#### Your objective:
From the records below, print exactly the lines starting at the one containing "[G0W0 with spin-orbit" and ending at the one containing "shifted to the", ends included, and nothing else.

#### Given data:

----------

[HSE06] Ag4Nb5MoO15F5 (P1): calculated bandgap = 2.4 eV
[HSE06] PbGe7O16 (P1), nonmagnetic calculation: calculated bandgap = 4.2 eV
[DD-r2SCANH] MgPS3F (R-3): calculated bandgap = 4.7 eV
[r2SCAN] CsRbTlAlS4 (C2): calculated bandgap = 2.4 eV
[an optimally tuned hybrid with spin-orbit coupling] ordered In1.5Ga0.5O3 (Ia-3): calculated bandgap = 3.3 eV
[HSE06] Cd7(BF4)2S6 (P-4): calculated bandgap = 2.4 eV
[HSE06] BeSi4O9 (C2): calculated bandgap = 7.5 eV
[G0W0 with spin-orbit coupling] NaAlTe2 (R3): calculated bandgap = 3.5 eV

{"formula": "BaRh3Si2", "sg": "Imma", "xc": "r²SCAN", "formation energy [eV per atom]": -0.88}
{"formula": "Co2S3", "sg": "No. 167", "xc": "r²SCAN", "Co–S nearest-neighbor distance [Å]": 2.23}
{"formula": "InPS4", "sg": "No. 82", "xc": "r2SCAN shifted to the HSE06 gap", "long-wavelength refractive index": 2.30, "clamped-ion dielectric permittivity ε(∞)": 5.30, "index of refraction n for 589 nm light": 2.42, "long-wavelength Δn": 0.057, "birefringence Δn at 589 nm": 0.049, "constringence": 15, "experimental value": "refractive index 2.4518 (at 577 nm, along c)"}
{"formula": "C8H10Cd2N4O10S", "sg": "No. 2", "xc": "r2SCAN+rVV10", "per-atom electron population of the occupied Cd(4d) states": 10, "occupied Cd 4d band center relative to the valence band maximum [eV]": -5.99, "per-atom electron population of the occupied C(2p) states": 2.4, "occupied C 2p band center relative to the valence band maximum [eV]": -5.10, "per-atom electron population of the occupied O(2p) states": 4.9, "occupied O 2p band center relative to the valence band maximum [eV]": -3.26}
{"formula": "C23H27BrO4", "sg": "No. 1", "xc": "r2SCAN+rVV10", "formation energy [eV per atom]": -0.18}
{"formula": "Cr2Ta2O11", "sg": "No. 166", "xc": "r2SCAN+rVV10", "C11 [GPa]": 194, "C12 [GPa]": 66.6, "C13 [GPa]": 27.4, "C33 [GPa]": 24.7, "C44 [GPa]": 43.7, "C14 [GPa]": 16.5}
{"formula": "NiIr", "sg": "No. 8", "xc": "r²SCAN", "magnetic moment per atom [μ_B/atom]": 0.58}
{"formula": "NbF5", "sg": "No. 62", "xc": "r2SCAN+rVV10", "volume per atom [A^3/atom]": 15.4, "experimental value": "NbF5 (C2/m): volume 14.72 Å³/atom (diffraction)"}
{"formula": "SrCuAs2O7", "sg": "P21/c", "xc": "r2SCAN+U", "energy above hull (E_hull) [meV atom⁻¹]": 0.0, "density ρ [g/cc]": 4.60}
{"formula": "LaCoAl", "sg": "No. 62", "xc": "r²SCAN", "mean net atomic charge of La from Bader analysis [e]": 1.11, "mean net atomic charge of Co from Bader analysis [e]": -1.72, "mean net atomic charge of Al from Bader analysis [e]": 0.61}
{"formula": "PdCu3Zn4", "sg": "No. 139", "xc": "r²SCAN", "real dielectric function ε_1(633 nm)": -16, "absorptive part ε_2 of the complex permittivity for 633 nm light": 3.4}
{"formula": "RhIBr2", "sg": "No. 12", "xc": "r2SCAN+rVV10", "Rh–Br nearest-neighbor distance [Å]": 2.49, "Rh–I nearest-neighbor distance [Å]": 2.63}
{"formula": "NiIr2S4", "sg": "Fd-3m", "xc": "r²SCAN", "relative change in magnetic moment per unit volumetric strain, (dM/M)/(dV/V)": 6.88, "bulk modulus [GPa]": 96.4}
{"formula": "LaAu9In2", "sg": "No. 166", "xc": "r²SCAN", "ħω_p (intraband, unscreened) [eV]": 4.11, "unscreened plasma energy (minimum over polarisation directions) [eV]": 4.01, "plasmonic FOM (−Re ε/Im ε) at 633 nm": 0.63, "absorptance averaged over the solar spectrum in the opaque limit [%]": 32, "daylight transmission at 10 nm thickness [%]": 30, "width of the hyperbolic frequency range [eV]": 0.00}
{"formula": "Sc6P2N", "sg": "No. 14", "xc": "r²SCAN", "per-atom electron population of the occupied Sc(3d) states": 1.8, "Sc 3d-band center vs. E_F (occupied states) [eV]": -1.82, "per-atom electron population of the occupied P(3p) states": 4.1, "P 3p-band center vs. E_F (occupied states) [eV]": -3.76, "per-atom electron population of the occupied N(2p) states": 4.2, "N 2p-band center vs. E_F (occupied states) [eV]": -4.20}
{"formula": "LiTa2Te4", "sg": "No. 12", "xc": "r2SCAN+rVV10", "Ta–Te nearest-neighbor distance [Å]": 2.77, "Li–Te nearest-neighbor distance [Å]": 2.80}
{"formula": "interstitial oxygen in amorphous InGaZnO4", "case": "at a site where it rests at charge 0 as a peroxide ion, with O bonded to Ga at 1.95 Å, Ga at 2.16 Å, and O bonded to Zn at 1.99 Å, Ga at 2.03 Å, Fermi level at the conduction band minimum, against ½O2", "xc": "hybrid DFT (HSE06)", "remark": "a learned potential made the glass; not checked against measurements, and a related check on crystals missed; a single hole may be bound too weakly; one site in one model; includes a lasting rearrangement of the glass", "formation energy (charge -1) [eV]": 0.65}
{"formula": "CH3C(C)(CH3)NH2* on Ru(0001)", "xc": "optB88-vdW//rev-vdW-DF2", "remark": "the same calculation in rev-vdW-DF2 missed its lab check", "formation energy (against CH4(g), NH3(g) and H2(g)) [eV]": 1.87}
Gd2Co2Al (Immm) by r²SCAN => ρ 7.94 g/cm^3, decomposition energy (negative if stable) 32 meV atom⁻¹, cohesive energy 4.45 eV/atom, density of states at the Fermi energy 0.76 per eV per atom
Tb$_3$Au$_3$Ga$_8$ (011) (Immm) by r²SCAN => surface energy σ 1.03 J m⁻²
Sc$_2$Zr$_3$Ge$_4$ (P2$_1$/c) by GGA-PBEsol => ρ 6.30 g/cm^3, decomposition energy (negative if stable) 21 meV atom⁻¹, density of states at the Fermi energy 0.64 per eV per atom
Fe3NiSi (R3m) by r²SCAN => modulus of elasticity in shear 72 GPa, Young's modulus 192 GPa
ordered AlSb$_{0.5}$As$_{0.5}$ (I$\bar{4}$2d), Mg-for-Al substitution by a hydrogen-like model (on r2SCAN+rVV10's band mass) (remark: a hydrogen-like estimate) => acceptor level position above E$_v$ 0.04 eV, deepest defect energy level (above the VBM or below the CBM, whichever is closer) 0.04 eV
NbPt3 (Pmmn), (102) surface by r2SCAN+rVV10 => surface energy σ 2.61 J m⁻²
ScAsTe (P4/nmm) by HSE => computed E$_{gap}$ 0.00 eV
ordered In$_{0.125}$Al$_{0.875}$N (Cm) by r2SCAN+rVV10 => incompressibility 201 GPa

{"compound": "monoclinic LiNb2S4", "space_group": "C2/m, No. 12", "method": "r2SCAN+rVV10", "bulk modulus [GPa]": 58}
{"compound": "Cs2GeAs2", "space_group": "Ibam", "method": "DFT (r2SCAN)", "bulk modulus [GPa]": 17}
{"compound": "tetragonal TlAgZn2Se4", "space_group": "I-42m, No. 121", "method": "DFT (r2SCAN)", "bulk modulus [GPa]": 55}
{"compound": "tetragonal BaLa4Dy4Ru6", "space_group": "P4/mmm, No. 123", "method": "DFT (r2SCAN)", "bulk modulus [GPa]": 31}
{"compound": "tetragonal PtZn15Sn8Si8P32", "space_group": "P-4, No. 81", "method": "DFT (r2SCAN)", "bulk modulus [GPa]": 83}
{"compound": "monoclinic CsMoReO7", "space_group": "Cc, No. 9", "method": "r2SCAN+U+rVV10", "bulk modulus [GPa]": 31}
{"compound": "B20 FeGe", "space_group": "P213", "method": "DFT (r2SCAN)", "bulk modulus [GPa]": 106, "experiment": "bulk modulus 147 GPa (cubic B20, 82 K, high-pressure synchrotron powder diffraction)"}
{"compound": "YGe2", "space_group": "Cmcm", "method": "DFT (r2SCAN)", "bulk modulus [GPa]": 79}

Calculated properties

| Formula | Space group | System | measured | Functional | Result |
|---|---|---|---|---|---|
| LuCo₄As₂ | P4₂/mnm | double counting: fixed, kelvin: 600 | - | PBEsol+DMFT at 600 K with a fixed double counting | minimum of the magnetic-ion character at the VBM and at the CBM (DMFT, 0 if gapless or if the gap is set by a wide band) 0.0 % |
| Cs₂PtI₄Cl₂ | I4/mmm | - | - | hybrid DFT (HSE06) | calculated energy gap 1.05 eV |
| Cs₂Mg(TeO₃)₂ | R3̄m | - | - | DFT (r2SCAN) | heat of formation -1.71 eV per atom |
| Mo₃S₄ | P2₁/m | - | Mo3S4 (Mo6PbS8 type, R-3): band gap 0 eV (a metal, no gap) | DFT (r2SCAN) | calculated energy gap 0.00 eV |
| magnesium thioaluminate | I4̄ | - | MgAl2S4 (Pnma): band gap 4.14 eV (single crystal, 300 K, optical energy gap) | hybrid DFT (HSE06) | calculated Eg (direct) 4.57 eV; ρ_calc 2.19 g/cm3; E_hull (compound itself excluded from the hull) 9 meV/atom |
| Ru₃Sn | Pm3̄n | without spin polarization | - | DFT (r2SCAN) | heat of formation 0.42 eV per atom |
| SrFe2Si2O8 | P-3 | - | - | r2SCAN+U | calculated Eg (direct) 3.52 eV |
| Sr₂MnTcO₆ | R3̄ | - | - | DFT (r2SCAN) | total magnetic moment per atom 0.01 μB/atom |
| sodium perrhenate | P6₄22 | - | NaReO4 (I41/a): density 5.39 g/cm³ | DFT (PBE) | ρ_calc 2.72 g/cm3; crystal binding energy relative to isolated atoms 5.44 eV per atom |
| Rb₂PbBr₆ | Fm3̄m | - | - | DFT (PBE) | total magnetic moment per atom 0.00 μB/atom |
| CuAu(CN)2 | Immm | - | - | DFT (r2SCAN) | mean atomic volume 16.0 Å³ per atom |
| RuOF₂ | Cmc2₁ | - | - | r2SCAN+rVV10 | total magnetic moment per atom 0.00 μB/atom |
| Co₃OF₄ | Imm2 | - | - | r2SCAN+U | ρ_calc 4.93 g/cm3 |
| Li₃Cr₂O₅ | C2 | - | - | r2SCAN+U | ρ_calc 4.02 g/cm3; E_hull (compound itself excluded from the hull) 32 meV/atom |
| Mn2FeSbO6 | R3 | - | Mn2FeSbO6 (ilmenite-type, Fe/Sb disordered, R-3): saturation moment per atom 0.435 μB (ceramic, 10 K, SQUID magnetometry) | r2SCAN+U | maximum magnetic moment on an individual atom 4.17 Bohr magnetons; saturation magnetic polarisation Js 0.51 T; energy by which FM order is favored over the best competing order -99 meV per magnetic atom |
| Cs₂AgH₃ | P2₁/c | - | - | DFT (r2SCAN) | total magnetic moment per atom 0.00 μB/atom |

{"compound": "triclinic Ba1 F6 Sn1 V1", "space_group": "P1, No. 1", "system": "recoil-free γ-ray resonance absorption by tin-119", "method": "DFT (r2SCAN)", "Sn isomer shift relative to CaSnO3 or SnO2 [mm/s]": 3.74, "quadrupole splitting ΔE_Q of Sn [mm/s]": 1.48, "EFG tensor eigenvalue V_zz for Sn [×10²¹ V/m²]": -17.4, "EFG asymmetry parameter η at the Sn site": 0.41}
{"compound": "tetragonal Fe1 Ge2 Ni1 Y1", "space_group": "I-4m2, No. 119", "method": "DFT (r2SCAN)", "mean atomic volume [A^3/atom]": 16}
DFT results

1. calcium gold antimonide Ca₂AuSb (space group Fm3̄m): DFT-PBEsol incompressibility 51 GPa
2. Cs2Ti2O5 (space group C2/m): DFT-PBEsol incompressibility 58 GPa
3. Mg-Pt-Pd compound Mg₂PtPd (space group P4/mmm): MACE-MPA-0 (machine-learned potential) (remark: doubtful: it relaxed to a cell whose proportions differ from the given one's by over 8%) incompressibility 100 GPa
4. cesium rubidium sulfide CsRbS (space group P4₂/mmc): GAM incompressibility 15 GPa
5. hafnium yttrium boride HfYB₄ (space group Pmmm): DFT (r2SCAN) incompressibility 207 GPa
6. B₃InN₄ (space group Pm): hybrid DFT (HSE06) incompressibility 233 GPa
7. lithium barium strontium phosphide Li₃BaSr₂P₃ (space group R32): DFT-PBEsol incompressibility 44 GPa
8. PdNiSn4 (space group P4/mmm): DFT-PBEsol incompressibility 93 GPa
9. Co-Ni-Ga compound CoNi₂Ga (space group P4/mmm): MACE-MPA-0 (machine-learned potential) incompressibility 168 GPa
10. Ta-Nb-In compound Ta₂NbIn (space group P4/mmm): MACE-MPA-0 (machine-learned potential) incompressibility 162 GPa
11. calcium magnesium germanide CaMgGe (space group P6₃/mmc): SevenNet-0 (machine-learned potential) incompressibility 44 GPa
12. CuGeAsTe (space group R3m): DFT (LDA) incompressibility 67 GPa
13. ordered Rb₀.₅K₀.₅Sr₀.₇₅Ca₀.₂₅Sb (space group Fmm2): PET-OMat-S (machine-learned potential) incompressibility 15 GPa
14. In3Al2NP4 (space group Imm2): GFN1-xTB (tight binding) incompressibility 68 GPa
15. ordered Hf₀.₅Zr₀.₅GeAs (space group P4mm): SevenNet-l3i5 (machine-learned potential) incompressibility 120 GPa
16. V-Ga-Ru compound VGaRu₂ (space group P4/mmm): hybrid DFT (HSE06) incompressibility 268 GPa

----------

#### Result:
[G0W0 with spin-orbit coupling] NaAlTe2 (R3): calculated bandgap = 3.5 eV

{"formula": "BaRh3Si2", "sg": "Imma", "xc": "r²SCAN", "formation energy [eV per atom]": -0.88}
{"formula": "Co2S3", "sg": "No. 167", "xc": "r²SCAN", "Co–S nearest-neighbor distance [Å]": 2.23}
{"formula": "InPS4", "sg": "No. 82", "xc": "r2SCAN shifted to the HSE06 gap", "long-wavelength refractive index": 2.30, "clamped-ion dielectric permittivity ε(∞)": 5.30, "index of refraction n for 589 nm light": 2.42, "long-wavelength Δn": 0.057, "birefringence Δn at 589 nm": 0.049, "constringence": 15, "experimental value": "refractive index 2.4518 (at 577 nm, along c)"}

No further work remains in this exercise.